> _EXERCISE AIM_: Only lines holding the word "energy" are needed; copy each of them from the material.

> _RECORD SET_:
↓↓↓
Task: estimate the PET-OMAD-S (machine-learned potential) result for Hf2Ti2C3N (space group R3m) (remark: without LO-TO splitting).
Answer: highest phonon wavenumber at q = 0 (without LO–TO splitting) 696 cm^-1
↑↑↑
↓↓↓
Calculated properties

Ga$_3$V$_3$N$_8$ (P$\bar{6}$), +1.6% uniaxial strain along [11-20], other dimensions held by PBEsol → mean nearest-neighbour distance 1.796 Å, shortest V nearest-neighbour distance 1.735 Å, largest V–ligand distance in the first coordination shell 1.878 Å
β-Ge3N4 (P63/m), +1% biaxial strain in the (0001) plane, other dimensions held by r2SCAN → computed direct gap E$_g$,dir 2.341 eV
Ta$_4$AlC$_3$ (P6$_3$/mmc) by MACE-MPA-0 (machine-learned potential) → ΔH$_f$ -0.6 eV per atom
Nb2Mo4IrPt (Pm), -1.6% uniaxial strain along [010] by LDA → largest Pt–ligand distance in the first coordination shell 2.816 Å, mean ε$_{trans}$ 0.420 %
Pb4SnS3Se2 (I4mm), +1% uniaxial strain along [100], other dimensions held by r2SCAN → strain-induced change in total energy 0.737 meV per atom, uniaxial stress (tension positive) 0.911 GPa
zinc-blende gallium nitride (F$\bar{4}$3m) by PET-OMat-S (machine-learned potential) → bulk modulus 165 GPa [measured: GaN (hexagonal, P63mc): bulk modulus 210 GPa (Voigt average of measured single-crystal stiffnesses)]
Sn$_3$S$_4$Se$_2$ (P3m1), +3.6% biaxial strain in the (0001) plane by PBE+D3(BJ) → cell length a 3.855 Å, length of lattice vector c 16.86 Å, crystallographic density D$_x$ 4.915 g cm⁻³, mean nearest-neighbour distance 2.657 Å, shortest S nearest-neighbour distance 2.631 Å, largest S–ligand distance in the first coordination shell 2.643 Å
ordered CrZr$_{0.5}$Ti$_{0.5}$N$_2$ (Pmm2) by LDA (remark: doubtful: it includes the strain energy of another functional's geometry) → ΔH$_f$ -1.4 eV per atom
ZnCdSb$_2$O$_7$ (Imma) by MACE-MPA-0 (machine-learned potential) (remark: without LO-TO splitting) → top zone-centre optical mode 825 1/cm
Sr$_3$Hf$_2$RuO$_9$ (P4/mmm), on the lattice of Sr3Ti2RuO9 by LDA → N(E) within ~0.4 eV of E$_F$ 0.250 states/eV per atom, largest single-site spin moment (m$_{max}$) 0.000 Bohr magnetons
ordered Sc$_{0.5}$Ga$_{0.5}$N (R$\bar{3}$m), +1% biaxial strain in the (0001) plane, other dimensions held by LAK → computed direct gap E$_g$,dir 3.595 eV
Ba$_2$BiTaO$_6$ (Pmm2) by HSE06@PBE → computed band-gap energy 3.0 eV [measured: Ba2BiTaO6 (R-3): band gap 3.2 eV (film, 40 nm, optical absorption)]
↑↑↑
> _RESULT OF THIS TASK_:
Pb4SnS3Se2 (I4mm), +1% uniaxial strain along [100], other dimensions held by r2SCAN → strain-induced change in total energy 0.737 meV per atom, uniaxial stress (tension positive) 0.911 GPa
ordered CrZr$_{0.5}$Ti$_{0.5}$N$_2$ (Pmm2) by LDA (remark: doubtful: it includes the strain energy of another functional's geometry) → ΔH$_f$ -1.4 eV per atom
Ba$_2$BiTaO$_6$ (Pmm2) by HSE06@PBE → computed band-gap energy 3.0 eV [measured: Ba2BiTaO6 (R-3): band gap 3.2 eV (film, 40 nm, optical absorption)]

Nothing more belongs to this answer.